In the email thread about consolidating cpufreq updates, which call replaces "cfs_rq_util_change(cfs_rq, 0);" in the quoted patch?

··· Excerpt ···

Re: [PATCH v3] sched: Consolidate cpufreq updates
From: Qais Yousef
Date: Wed May 15 2024 - 06:41:54 EST
On 05/15/24 12:00, Dietmar Eggemann wrote:
> On 14/05/2024 00:09, Qais Yousef wrote:
> > On 05/13/24 14:43, Dietmar Eggemann wrote:
> >> On 12/05/2024 21:00, Qais Yousef wrote:
> >>
> >> [...]
> >>
> >>> @@ -4682,7 +4659,7 @@ static void attach_entity_load_avg(struct cfs_rq *cfs_rq, struct sched_entity *s
> >>>
> >>> add_tg_cfs_propagate(cfs_rq, se->avg.load_sum);
> >>>
> >>> - cfs_rq_util_change(cfs_rq, 0);
> >>> + cpufreq_update_util(rq_of(cfs_rq), 0);
> >>
> >> Isn't this slighlty different now?
> >>
> >> before:
> >>
> >> if (&rq->cfs == cfs_rq) {
> >> cpufreq_update_util(rq, ....)
> >> }
> >>
> >> now:
> >>
> >> cpufreq_update_util(rq_of(cfs_rq), ...)
> >>
> >> You should get way more updates from attach/detach now.
> >
> > Yes, well spotted!

··· Collected material ···

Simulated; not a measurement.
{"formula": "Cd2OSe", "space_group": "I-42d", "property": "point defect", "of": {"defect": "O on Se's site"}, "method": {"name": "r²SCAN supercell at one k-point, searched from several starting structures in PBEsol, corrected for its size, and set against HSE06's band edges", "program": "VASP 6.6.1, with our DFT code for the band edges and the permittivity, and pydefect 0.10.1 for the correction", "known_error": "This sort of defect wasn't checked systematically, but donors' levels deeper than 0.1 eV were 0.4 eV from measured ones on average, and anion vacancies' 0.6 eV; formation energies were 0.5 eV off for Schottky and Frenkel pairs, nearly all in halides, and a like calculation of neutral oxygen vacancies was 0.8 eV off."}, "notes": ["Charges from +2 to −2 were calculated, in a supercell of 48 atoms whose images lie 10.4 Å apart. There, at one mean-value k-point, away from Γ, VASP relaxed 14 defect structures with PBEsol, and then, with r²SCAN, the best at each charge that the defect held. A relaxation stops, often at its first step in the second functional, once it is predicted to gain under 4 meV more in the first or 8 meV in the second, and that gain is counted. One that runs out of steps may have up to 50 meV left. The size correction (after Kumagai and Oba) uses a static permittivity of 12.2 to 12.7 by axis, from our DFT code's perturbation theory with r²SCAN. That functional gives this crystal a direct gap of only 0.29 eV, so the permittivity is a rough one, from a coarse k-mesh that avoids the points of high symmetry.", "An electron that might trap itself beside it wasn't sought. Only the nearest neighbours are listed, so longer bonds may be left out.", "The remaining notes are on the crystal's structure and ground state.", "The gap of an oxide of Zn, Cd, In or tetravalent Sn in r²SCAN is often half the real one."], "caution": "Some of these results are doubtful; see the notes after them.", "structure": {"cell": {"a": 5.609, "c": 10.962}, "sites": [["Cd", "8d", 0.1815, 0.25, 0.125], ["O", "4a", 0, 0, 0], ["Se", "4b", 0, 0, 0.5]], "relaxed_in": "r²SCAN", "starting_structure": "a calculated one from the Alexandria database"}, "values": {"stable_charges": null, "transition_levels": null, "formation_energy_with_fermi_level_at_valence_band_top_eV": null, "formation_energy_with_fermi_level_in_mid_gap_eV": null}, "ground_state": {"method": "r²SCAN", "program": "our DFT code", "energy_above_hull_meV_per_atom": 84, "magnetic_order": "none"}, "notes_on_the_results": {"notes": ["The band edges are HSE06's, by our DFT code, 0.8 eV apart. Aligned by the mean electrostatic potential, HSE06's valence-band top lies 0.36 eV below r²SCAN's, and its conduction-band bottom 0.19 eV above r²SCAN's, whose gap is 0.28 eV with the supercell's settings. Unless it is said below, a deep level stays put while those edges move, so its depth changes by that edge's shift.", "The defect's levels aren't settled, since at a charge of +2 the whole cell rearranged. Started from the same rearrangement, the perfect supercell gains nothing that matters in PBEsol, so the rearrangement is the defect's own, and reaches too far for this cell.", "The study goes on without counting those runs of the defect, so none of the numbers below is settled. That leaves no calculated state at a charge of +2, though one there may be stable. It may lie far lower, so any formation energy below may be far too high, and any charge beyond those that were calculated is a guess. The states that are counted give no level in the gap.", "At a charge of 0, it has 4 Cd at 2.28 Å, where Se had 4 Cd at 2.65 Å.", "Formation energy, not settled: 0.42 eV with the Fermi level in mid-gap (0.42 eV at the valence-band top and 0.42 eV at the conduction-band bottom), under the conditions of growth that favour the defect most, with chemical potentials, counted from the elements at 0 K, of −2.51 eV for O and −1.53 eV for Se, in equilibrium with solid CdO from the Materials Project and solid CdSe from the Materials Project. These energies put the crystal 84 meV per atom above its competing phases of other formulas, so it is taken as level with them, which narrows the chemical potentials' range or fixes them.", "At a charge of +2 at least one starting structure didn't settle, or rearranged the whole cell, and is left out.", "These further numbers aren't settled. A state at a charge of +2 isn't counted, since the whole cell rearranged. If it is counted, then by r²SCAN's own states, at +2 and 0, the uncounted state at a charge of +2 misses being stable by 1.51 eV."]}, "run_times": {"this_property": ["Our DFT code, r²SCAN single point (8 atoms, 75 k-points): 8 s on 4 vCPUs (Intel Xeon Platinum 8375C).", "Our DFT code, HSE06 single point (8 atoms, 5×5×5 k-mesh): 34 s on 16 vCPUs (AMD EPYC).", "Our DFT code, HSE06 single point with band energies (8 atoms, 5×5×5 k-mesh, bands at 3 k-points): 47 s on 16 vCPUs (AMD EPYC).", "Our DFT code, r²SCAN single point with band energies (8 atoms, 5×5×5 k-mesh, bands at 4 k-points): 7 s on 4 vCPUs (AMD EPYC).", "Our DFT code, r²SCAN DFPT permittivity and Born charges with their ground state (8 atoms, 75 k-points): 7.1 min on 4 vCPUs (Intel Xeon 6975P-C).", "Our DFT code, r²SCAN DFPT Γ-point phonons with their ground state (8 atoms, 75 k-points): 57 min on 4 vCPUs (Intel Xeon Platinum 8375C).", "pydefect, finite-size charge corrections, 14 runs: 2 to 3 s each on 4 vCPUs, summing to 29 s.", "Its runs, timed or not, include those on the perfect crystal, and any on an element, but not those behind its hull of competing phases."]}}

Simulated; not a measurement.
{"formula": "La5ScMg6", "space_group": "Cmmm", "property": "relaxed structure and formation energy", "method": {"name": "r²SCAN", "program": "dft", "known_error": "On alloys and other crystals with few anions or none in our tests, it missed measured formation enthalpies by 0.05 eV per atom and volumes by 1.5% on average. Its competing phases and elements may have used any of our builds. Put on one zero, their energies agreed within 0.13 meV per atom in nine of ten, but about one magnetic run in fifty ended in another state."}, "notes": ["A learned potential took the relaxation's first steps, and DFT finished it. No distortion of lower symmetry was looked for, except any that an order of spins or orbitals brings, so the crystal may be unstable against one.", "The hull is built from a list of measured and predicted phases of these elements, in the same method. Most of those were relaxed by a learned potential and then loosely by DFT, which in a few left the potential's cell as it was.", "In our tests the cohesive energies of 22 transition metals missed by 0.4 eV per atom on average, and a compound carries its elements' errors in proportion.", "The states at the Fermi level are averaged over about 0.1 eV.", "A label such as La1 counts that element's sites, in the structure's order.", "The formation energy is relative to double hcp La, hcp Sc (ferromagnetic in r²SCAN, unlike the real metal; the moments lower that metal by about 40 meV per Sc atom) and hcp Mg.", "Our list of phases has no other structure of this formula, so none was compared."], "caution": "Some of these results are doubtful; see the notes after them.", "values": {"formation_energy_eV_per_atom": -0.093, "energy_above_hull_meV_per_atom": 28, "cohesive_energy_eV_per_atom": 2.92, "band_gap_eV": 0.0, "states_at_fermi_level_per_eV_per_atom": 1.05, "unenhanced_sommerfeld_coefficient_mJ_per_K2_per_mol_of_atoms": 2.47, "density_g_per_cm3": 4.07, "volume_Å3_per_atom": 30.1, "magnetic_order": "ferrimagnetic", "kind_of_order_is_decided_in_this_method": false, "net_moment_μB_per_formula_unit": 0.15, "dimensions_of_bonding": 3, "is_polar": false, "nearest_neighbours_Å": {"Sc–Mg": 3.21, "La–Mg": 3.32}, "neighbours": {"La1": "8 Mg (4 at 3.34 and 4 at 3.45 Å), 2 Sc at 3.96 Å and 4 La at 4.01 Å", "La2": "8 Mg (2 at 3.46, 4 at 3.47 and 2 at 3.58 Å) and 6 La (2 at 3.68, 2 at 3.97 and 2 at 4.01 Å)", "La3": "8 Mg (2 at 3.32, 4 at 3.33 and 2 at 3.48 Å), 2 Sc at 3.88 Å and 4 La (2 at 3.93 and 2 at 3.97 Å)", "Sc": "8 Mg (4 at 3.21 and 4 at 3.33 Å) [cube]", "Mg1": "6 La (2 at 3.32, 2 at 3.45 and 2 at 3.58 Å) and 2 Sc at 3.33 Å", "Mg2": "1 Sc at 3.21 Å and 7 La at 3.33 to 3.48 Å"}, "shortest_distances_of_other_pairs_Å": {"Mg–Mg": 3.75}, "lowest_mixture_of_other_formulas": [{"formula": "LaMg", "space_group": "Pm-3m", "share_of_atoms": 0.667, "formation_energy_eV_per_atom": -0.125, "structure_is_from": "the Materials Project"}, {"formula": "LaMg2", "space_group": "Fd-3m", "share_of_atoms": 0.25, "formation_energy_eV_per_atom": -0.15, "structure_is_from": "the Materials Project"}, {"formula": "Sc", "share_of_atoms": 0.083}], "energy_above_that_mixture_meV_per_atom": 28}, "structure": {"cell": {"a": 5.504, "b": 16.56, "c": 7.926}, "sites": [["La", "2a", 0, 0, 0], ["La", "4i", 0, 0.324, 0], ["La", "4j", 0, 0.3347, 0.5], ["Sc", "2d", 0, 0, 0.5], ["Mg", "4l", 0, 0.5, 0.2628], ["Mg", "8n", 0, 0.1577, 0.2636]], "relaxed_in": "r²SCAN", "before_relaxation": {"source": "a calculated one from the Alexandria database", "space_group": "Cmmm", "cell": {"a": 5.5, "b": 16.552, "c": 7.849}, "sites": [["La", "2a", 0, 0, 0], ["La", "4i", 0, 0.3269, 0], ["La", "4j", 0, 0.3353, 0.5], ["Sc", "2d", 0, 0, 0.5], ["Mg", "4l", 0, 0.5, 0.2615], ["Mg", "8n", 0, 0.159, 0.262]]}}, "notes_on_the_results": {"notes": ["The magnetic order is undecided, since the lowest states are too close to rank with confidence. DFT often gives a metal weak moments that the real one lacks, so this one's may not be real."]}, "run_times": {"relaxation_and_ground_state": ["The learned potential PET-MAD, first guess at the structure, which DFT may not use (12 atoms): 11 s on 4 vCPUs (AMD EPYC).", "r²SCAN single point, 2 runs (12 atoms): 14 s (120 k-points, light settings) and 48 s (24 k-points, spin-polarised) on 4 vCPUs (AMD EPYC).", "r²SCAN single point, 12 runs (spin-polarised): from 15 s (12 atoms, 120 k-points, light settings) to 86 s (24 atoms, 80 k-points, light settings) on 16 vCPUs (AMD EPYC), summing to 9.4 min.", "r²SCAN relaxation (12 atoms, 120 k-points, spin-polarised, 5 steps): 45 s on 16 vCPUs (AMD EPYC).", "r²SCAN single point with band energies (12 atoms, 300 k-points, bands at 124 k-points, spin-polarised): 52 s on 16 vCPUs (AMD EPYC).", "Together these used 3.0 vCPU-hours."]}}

···

The completed task:
cpufreq_update_util(rq_of(cfs_rq), 0);